The city is the latest to have been challenged that its at-large voting process disenfranchises minority voters, and in September the council voted to transition the city to the district-style of voting. A majority of Orange County cities have made the switch in recent years, facing similar election equity challenges.

“I considered myself lucky that I didn’t represent a district, that I represent the whole city,” Councilmember Don Caskey said. “Because I see Laguna Hills as being a town, a little town, even though we are 30,000 people. But I really believe, if you live in a community and you have some kind of a connection with a councilmember who serves your district, I don’t see anything wrong with that at all, as long as we come together as a council and serve the whole town, our whole community.”

City leaders say the chosen Map 108, which is expected to be finalized next week, creates the geographic council districts that align neighborhoods, major thoroughfares and communities of interest most closely.

District 1 encompasses the city’s northern area, starting a tad north of Los Alisos Boulevard. District 2 stretches south to Paseo de Valencia and La Paz Road. District 3 picks up communities west of Alicia Parkway and pushes into District 2 a bit north of Laguna Hills Drive. District 4 is a strip across the city’s middle, filling in south to La Paz Road, including a bit more on the western side to Oso Parkway, and District 5 takes in the remainder of the city’s southern area.

“It provides contiguous, compact districts that align with our neighborhoods and major roadways and communities of interest,” Mayor Joshue Sweeney said at the last council meeting when the map was settled on. “It does an excellent job of respecting our neighborhood integrity, while ensuring equal representation across the city.

“The boundaries are easy to understand they are logical and align with our growth areas,” he added.

The council agreed 3-1 on the map, with Councilmember Dave Wheeler opposed because he felt it divided up too many of the city’s communities and another map was more consistent. Councilmember Erica Pezold recused herself from the discussion.

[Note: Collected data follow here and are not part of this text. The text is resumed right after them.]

Simulation summary

1. LaSbSc (space group #139): DFT (PBEsol) C33 125.9 GPa, C44 24.20 GPa, Voigt-Reuss-Hill Poisson ratio ν_VRH 0.295, polycrystalline longitudinal elastic wave velocity v_l 4.257 km s⁻¹, polycrystalline shear wave velocity 2.294 km s⁻¹, elastic Debye temperature θ_D 252.1 K
2. B4HfY (space group #191): HSE12 C33 434.6 GPa, C44 227.4 GPa, Voigt-Reuss-Hill Poisson ratio ν_VRH 0.111, polycrystalline longitudinal elastic wave velocity v_l 8.054 km s⁻¹, polycrystalline shear wave velocity 5.328 km s⁻¹, elastic Debye temperature θ_D 784.6 K
3. AsPd5Pt (space group #123): DFT (PBEsol) C33 263.9 GPa, C44 66.58 GPa, Voigt-Reuss-Hill Poisson ratio ν_VRH 0.365, polycrystalline longitudinal elastic wave velocity v_l 4.685 km s⁻¹, polycrystalline shear wave velocity 2.159 km s⁻¹, elastic Debye temperature θ_D 291.6 K
4. La2AgCuSi2 (space group P-6m2): DFT (PBEsol) C33 97.43 GPa, C44 47.83 GPa, direction-averaged Drude plasma frequency 2.327 eV, basal-plane Drude plasma energy ħω_p 2.781 eV, bulk resistivity × MFP, directional mean 41.12 10⁻¹⁶ Ω m², resistivity–mean free path product in the basal plane 30.01 10⁻¹⁶ Ω m²
5. Ga2GeTe4 (space group #166): DFT-LDA C33 40.04 GPa, C44 6.83 GPa, Voigt-Reuss-Hill Poisson ratio ν_VRH 0.356, polycrystalline longitudinal elastic wave velocity v_l 2.932 km s⁻¹, polycrystalline shear wave velocity 1.385 km s⁻¹, elastic Debye temperature θ_D 156.7 K
6. Co2NiSn4 (space group #166): DFT (PBEsol) C33 178.7 GPa, C44 82.96 GPa, Voigt-Reuss-Hill Poisson ratio ν_VRH 0.305, polycrystalline longitudinal elastic wave velocity v_l 4.712 km s⁻¹, polycrystalline shear wave velocity 2.497 km s⁻¹, elastic Debye temperature θ_D 318.9 K
7. Mg2Si2Y (space group #123): HSEsol C33 207.6 GPa, C44 34.65 GPa, Voigt-Reuss-Hill Poisson ratio ν_VRH 0.236, polycrystalline longitudinal elastic wave velocity v_l 6.608 km s⁻¹, polycrystalline shear wave velocity 3.886 km s⁻¹, elastic Debye temperature θ_D 474.7 K
8. GaN (space group P42/mnm): DFT (PBEsol) C33 368.9 GPa, C44 85.69 GPa, Voigt-Reuss-Hill Poisson ratio ν_VRH 0.284, Vickers hardness H_V from an empirical formula 13.35 GPa, polycrystalline longitudinal elastic wave velocity v_l 7.086 km s⁻¹, polycrystalline shear wave velocity 3.889 km s⁻¹; vs expt.: GaN (P63mc): Poisson's ratio 0.183 (298 K), transverse speed of sound 4.44 km/s (from the single-crystal elastic constants); GaN (wurtzite, P63mc): microindentation hardness 10.2 GPa, longitudinal speed of sound 8 km/s
9. GeNTi2 (space group #194): DFT (PBEsol) C33 318.1 GPa, C44 134.4 GPa, Voigt-Reuss-Hill Poisson ratio ν_VRH 0.272, polycrystalline longitudinal elastic wave velocity v_l 7.162 km s⁻¹, polycrystalline shear wave velocity 4.005 km s⁻¹, elastic Debye temperature θ_D 572.1 K
10. STe5Ti3 (space group #156): rVV10 C33 36.93 GPa, C44 12.24 GPa, Voigt-Reuss-Hill Poisson ratio ν_VRH 0.262
11. Ir3Ti (space group #194): DFT (PBEsol) C33 609.4 GPa, C44 143.8 GPa, Voigt-Reuss-Hill Poisson ratio ν_VRH 0.270, polycrystalline longitudinal elastic wave velocity v_l 5.482 km s⁻¹, polycrystalline shear wave velocity 3.077 km s⁻¹, elastic Debye temperature θ_D 421.8 K
12. Ba3GaO5 (space group I4/mcm): DFT (PBEsol) C33 132.2 GPa, C44 41.34 GPa, Voigt-Reuss-Hill Poisson ratio ν_VRH 0.309, polycrystalline longitudinal elastic wave velocity v_l 4.404 km s⁻¹, polycrystalline shear wave velocity 2.316 km s⁻¹, elastic Debye temperature θ_D 301.9 K
13. AlAu2Pd2 (space group #139): DFT (PBEsol) C33 194.0 GPa, C44 69.13 GPa, direction-averaged Drude plasma frequency 6.483 eV, basal-plane Drude plasma energy ħω_p 6.425 eV, c-axis unscreened plasma energy 6.599 eV, bulk resistivity × MFP, directional mean 11.22 10⁻¹⁶ Ω m²
14. La3SSb2 (space group #164): DFT (PBEsol) C33 90.38 GPa, C44 55.88 GPa, direction-averaged Drude plasma frequency 2.833 eV, basal-plane Drude plasma energy ħω_p 3.056 eV, c-axis unscreened plasma energy 2.325 eV, bulk resistivity × MFP, directional mean 31.34 10⁻¹⁶ Ω m²
15. HfS5SeTi2 (space group #156): rVV10 C33 46.05 GPa, C44 11.29 GPa, Voigt-Reuss-Hill Poisson ratio ν_VRH 0.238
16. NSc2 (space group #166): rVV10 C33 198.5 GPa, C44 22.92 GPa, Voigt-Reuss-Hill Poisson ratio ν_VRH 0.296, polycrystalline longitudinal elastic wave velocity v_l 6.833 km s⁻¹, polycrystalline shear wave velocity 3.681 km s⁻¹, elastic Debye temperature θ_D 483.6 K
17. Al2In4N3Sb3 (space group #156): DFT (PBEsol) C33 126.4 GPa, C44 16.10 GPa, Voigt-Reuss-Hill Poisson ratio ν_VRH 0.380, polycrystalline longitudinal elastic wave velocity v_l 3.967 km s⁻¹, polycrystalline shear wave velocity 1.748 km s⁻¹, elastic Debye temperature θ_D 209.1 K
18. chalcopyrite AgInTe2: r2SCAN meta-GGA C33 53.30 GPa, C44 20.12 GPa, Voigt-Reuss-Hill Poisson ratio ν_VRH 0.353, polycrystalline longitudinal elastic wave velocity v_l 3.290 km s⁻¹, polycrystalline shear wave velocity 1.567 km s⁻¹, elastic Debye temperature θ_D 161.9 K; vs expt.: longitudinal speed of sound 3.159 km/s (diamond-like, ceramic, ultrasonic resonance interference), transverse speed of sound 1.504 km/s (polycrystal, 295 K, ultrasonic pulse-echo), Debye temperature 156 K (calorimetric, low-temperature heat capacity)
19. CS3Y4 (space group #139): DFT (PBEsol) C33 238.3 GPa, C44 49.66 GPa, Voigt-Reuss-Hill Poisson ratio ν_VRH 0.228, polycrystalline longitudinal elastic wave velocity v_l 6.341 km s⁻¹, polycrystalline shear wave velocity 3.765 km s⁻¹, elastic Debye temperature θ_D 461.6 K
20. As2Pb2STe4 (space group #160): rVV10 C33 43.86 GPa, C44 5.73 GPa, Voigt-Reuss-Hill Poisson ratio ν_VRH 0.359, polycrystalline longitudinal elastic wave velocity v_l 2.759 km s⁻¹, polycrystalline shear wave velocity 1.293 km s⁻¹, elastic Debye temperature θ_D 137.6 K
21. AsBNb2 (space group #194): DFT (PBEsol) C33 368.7 GPa, C44 199.7 GPa, Voigt-Reuss-Hill Poisson ratio ν_VRH 0.234, polycrystalline longitudinal elastic wave velocity v_l 7.010 km s⁻¹, polycrystalline shear wave velocity 4.129 km s⁻¹, elastic Debye temperature θ_D 558.1 K
22. CdCs2O2 (space group #139): DFT (PBEsol) C33 57.44 GPa, C44 7.11 GPa, Voigt-Reuss-Hill Poisson ratio ν_VRH 0.338, polycrystalline longitudinal elastic wave velocity v_l 2.713 km s⁻¹, polycrystalline shear wave velocity 1.341 km s⁻¹, elastic Debye temperature θ_D 148.2 K
23. AuPdSn4 (space group #123): DFT (PBEsol) C33 106.7 GPa, C44 4.40 GPa, direction-averaged Drude plasma frequency 6.747 eV, basal-plane Drude plasma energy ħω_p 6.686 eV, c-axis unscreened plasma energy 6.869 eV, bulk resistivity × MFP, directional mean 10.91 10⁻¹⁶ Ω m²
24. ordered Mg0.5Cd0.5S0.5Te0.5 (space group #160): r2SCAN meta-GGA C33 80.14 GPa, C44 13.20 GPa, Voigt-Reuss-Hill Poisson ratio ν_VRH 0.341, polycrystalline longitudinal elastic wave velocity v_l 3.990 km s⁻¹, polycrystalline shear wave velocity 1.961 km s⁻¹, elastic Debye temperature θ_D 213.9 K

The council has also decided how to stagger the election process for the transition, and will vote Tuesday to confirm that districts 1, 2, and 4 would be up for election in 2026, and that districts 3 and 5 would be up for election in 2028.

Councilmembers in Laguna Hills are limited to two consecutive four-year terms.

Mission Viejo last had staggered elections in 2020; in 2022, all five seats ended up on the ballot as the city transitioned to district elections, and in 2024, no councilmember appeared on the ballot as a result of an earlier judge’s decision.

All five council district seats will appear on the 2026 ballot, but the council in November decided the winners in districts 1, 3, and 5 will serve four-year terms and those representing districts 2 and 4 will serve two years, thus getting future elections back on a staggered schedule.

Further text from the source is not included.